## TASK BRIEF
All lines in the records that carry the string "diffraction" are to be shown.
*** THE DATA ***
Simulation summary

formula & case & method & remark & result \\
\hline
*CH2CHCCH2 → *CH2CHCCH + *H over Rh(211) & - & optB88-vdW//rev-vdW-DF2 & the same calculation in rev-vdW-DF2 missed its lab check & activation barrier relative to the adsorbed reactant 0.48 eV \\
the reaction HCOOH* → HCO* + OH* on Ru(0001) precovered with 1.9 (EtCp) per nm² & 1.59 nm² cell & rev-vdW-DF2 & this method missed its lab check on clean surfaces' barriers & activation barrier relative to the adsorbed reactant 0.24 eV \\
cyclo[C(CH2CH3)CH2CH2CH2CH2]* → cyclo[C(CH2CH3)CH2CH2CH2CH]* + H* on Al/Ir-terminated IrAl(110) & - & r²SCAN+rVV10//rev-vdW-DF2 & the same calculation in rev-vdW-DF2 missed its lab check & activation barrier relative to the adsorbed reactant 0.46 eV \\
cyclo[C(CHC)CCCHCH]_ad → CCHCHC(C)CHC_ad on the (111) surface of Ir & - & RPBE//rev-vdW-DF2 & the saddle has no imaginary mode on a rigid slab; DFT didn't follow the whole path & activation barrier relative to the adsorbed reactant 0.26 eV \\
reaction MoH2(cyclo[CCHCHCHCH])(Cp)* → MoH2(Cp)* + cyclo[CCHCHCHCH]* on Mo(110) & - & RPBE//rev-vdW-DF2 & - & activation barrier relative to the adsorbed reactant 0.79 eV \\
elementary step SiH2N(C(CH3)(NCH3))(CH3)* → SiHN(C(CH3)(NCH3))(CH3)* + H* on NiSi(111) with mixed Ni/Si termination & - & rev-vdW-DF2 & this method missed its lab check; the barrier may be too low, as DFT didn't follow the whole path & activation barrier relative to the adsorbed reactant 0.78 eV \\
reaction cyclo[CH2CH2CHCHCH]* → CpH* + H* on Si-terminated C49-TiSi2(021) (axes a < c < b) & - & rev-vdW-DF2 & this method missed its lab check & activation barrier relative to the adsorbed reactant 1.07 eV \\
surface reaction CH3NCH2_ads → CH3NCH_ads + H_ads on Al3Sc(111), Al/Sc termination & - & optB88-vdW//rev-vdW-DF2 & the same calculation in rev-vdW-DF2 missed its lab check & activation barrier relative to the adsorbed reactant 0.63 eV; apparent activation energy relative to the gas-phase reactant -1.43 eV \\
DFT results

Ag2MnSb2S6 [C2/m]
functional: r2SCAN
elastic constant (C44): 13.8 GPa
elastic constant (C55): 20.4 GPa
elastic constant (C66): 31.0 GPa
elastic constant (C15): -0.2 GPa
elastic constant (C25): 2.8 GPa
elastic constant (C35): 5.3 GPa

Ga₅MnSc₂ [#139]
functional: r2SCAN
energy of formation: -0.5 eV per atom

GaLa₆Sn [#123]
functional: r2SCAN
states at the Fermi level: 1.16 per eV per atom

Ag8ZnAl2 [C2/m]
functional: r2SCAN
remark: metallic, and in good metals electrons carry most of the heat
bulk over shear modulus: 3.58
longitudinal sound speed: 4.05 km/s
transverse sound speed: 1.83 km/s
mean sound speed: 2.06 km/s
Debye temperature: 241 K
minimum lattice thermal conductivity: 0.66 W/(m K)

{"compound": "CuRuTi2", "space_group": "#123", "method": "SevenNet-0 (machine-learned potential)", "energy of formation [eV/atom]": -0.43}
{"compound": "Sc3CaBa4Sb4", "space_group": "#121", "method": "vdW-DF3-opt1", "energy of formation [eV/atom]": -0.82}
{"compound": "ZrWIr6", "space_group": "P-6m2", "method": "DFT-PBEsol", "energy of formation [eV/atom]": -0.55}
{"compound": "LuSrBaAsO6", "space_group": "#216", "method": "DFT-HSE06", "energy of formation [eV/atom]": -2.70}
{"compound": "HgCdSeS", "space_group": "#9", "method": "DFT-r2SCAN", "energy of formation [eV/atom]": -0.51}
{"compound": "Al2ZnLaSi", "space_group": "#107", "method": "DFT (LDA)", "remark": "doubtful: it includes the strain energy of another functional's geometry", "energy of formation [eV/atom]": -0.47}
{"compound": "Sn2Mn2InLi", "space_group": "#74", "method": "MACE-MPA-0 (machine-learned potential)", "energy of formation [eV/atom]": 0.03}
{"compound": "MnCaSe2", "space_group": "R-3m", "method": "DFT (LDA)", "remark": "not the ground state", "energy of formation [eV/atom]": -1.16}
{"compound": "RhAl", "space_group": "#141", "method": "RPA@r2SCAN", "energy of formation [eV/atom]": -0.72, "experimental value": "RhAl (Pm-3m): formation enthalpy = -212.7 kJ/mol, or -1.102 eV/atom (powder, direct synthesis calorimetry)"}
{"compound": "Al5Ni2Ru3", "space_group": "#123", "method": "DFT-HSE06", "energy of formation [eV/atom]": -0.82}
{"compound": "In4S3SeTe2", "space_group": "#160", "method": "rVV10", "energy of formation [eV/atom]": -0.43}
{"compound": "CuNaS", "space_group": "#194", "method": "DFT-PBEsol", "energy of formation [eV/atom]": -0.67}
{"compound": "InGeSbI6", "space_group": "#149", "method": "r2SCAN+SOC", "energy of formation [eV/atom]": -0.51}
{"compound": "CuGaC4P4", "space_group": "P-43m", "method": "GAM", "remark": "doubtful: it includes the strain energy of another functional's geometry", "energy of formation [eV/atom]": 1.07}
{"compound": "AgCu2", "space_group": "#227", "method": "PET-OMat-S (machine-learned potential)", "energy of formation [eV/atom]": 0.06}
{"compound": "GaCsSe2", "space_group": "#15", "method": "r2SCAN+D3(BJ)-ATM", "remark": "doubtful: it includes the strain energy of another functional's geometry", "energy of formation [eV/atom]": -1.16}
{"compound": "Bi2InTlS4", "space_group": "#166", "system": "1 + 1 superlattice", "method": "DFT-HSE06", "energy of formation [eV/atom]": -0.38}
{"compound": "TiWSeTe3", "space_group": "P3m1", "method": "DFT-r2SCAN", "remark": "doubtful: it includes the strain energy of another functional's geometry", "energy of formation [eV/atom]": -0.47}
{"compound": "Sn2AgPd2", "space_group": "#156", "method": "PET-OMat-S (machine-learned potential)", "energy of formation [eV/atom]": -0.37}
{"compound": "Al2Cd4PNO4", "space_group": "#8", "method": "DFT-r2SCAN", "energy of formation [eV/atom]": -1.32}
{"compound": "Al3Co2Ag", "space_group": "#123", "method": "WC", "energy of formation [eV/atom]": -0.43}
{"compound": "Pt3NiTa6", "space_group": "#38", "method": "DFT-PBEsol", "remark": "doubtful: it relaxed to a cell whose proportions differ from the given one's by over 8%", "energy of formation [eV/atom]": -0.41}
{"compound": "Mo2ZrN", "space_group": "#129", "method": "DFT-HSE06", "remark": "doubtful: it includes the strain energy of another functional's geometry", "energy of formation [eV/atom]": -0.90}
{"compound": "AlPS4", "space_group": "#82", "method": "r2SCAN+D3(BJ)", "energy of formation [eV/atom]": -0.76}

Fe2PtNi (space group R-3m), (10-10) surface, 6.8 Å film by PBEsol => average nearest-neighbor distance ⟨dNN⟩ 2.447 Å, film thickness t from the outermost nuclear positions 6.013 Å, shortest interatomic contact 2.380 Å
BaAgCuSb2, (100) thin film, about 7 Å thick (on the ordered crystal's own axes), with Co for the outermost Cu by PBEsol => average nearest-neighbor distance ⟨dNN⟩ 2.747 Å, thickness between the outermost atoms 4.948 Å, nearest-neighbour distance from a substitution site to the rest of the slab 2.451 Å
Ta3W2Mo3 (space group Immm, no. 71), (010)-oriented surface, 11.2 Å film by r2SCAN => calculated bandgap energy 0.00 eV
LiH3O2 (space group C2/m, no. 12), F replacing O (F_O) (3-fold site), 1 in 16 by HSE06+D3(BJ) (remark: doubtful: a missing or small moment may come from starting with too little spin, or none) => calculated maximum gap around the Fermi energy 5.615 eV, calculated gap between the highest occupied and lowest unoccupied levels 0.000 eV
PET-OMat-S (machine-learned potential) gives Fe2P-type Pt2Ge (space group No. 189) an average volume per atom of 15.9 Å³ per atom.

DFT (r2SCAN) predicts that PbAl2ZrO6 (space group No. 164) has an average volume per atom of 12.2 Å³ per atom.

SG4 predicts that Rb2CsNbS4 (space group I-42m) has an average volume per atom of 40.8 Å³ per atom.

vdW-DF-C09 gives Ti2AgAl3 (space group No. 156) an average volume per atom of 16.7 Å³ per atom.

DFT (PBEsol) gives PdCd (space group No. 51) an average volume per atom of 16.5 Å³ per atom. In experiments on PdCd (P4/mmm), the volume is 16.64 Å³/atom (diffraction).

MACE-MPA-0 (machine-learned potential) gives LaAl2LuO6 (space group No. 156) an average volume per atom of 12.8 Å³ per atom.

MS-PBEl predicts that MgP2 (space group No. 33) has an average volume per atom of 23.5 Å³ per atom.

DFT (PBEsol) gives ordered Al0.25In0.75P0.5As0.25Sb0.25 (space group No. 1) (-1% [010] uniaxial strain) an average volume per atom of 26.6 Å³ per atom.

DFT (r2SCAN) predicts that YRu2RhB2 (space group No. 65) has an average volume per atom of 13.1 Å³ per atom.

DFT (r2SCAN) gives ScCuSe2 (space group C2/m) an average volume per atom of 20.8 Å³ per atom.

MACE-MPA-0 (machine-learned potential) gives ordered Sr0.5Ca0.5Sc2O4 (space group No. 216) an average volume per atom of 14.1 Å³ per atom.

vdW-DF2 gives ordered Mg0.75Cd0.25Ge2 (space group No. 166) an average volume per atom of 24.5 Å³ per atom.

DFT (LDA) predicts that tin monoselenide (space group No. 11) (remark: doubtful) has an average volume per atom of 24.7 Å³ per atom. When SnSe (Fm-3m) is measured, the volume is 27.27 Å³/atom (diffraction).

DFT (LDA) predicts that ordered Sn0.375Si0.125Ge0.5 (space group No. 8) (under 2 GPa pressure) has an average volume per atom of 24.8 Å³ per atom.

DFT (LDA) predicts that HfRu2B2 (space group No. 139) has an average volume per atom of 11.6 Å³ per atom.

DFT (LDA) gives MgPtSi (space group No. 216) an average volume per atom of 17.0 Å³ per atom.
First-principles data

zincblende indium arsenide [#216] | r2SCAN+D3(BJ) (remark: without LO-TO splitting) | highest zone-center phonon 214 cm⁻¹; vs observed: highest zone-centre phonon 218.7 cm⁻¹ (zinc blende, 300 K, micro-Raman backscattering)
MoPt2-type VPt2 [Immm] | DFT-PBEsol | formation energy -0.6 eV per atom; vs observed: formation enthalpy -111.6 kJ/mol (direct synthesis calorimetry at 1473 K)
Ge3Ni2Pd2Si [#6], +3% axial strain along [100] at fixed cross-section | MACE-MPA-0 (machine-learned potential) | energy relative to the unstrained cell 7.296 meV/atom | uniaxial stress, positive in tension 5.104 GPa
Ga2BAs3 [P3m1], at 1.5 GPa | hybrid DFT (HSE06) | calculated smallest direct gap 0.845 eV
Hg3Mg5 [#193] | PET-MAD-S 1.6 (machine-learned potential) | volume 21 Å³ per atom; vs observed: volume 21.90 Å³/atom (diffraction)
magnesium metagermanate (MgGeO3) [#155] | BLYP (remark: doubtful: it includes the strain energy of another functional's geometry) | formation energy -2.1 eV per atom; vs observed: MgGeO3 (phase not stated): formation enthalpy -1208.3 kJ/mol (298 K)
Hg7SSeTe5 [#8], biaxial ε_∥ = +1.5%, (001) plane | PET-OMAD-S (machine-learned potential) | energy relative to the unstrained cell 3.137 meV/atom | mean in-plane stress, positive in tension 1.019 GPa
Hf3NbN4 [C2/m] | DFT-PBEsol | shortest distance from N to its first shell of neighbours 2.196 Å | longest distance from N to its first shell of neighbours 2.287 Å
*** End of THE DATA ***
## RESULT OF THE TASK
DFT (PBEsol) gives PdCd (space group No. 51) an average volume per atom of 16.5 Å³ per atom. In experiments on PdCd (P4/mmm), the volume is 16.64 Å³/atom (diffraction).
DFT (LDA) predicts that tin monoselenide (space group No. 11) (remark: doubtful) has an average volume per atom of 24.7 Å³ per atom. When SnSe (Fm-3m) is measured, the volume is 27.27 Å³/atom (diffraction).
Hg3Mg5 [#193] | PET-MAD-S 1.6 (machine-learned potential) | volume 21 Å³ per atom; vs observed: volume 21.90 Å³/atom (diffraction)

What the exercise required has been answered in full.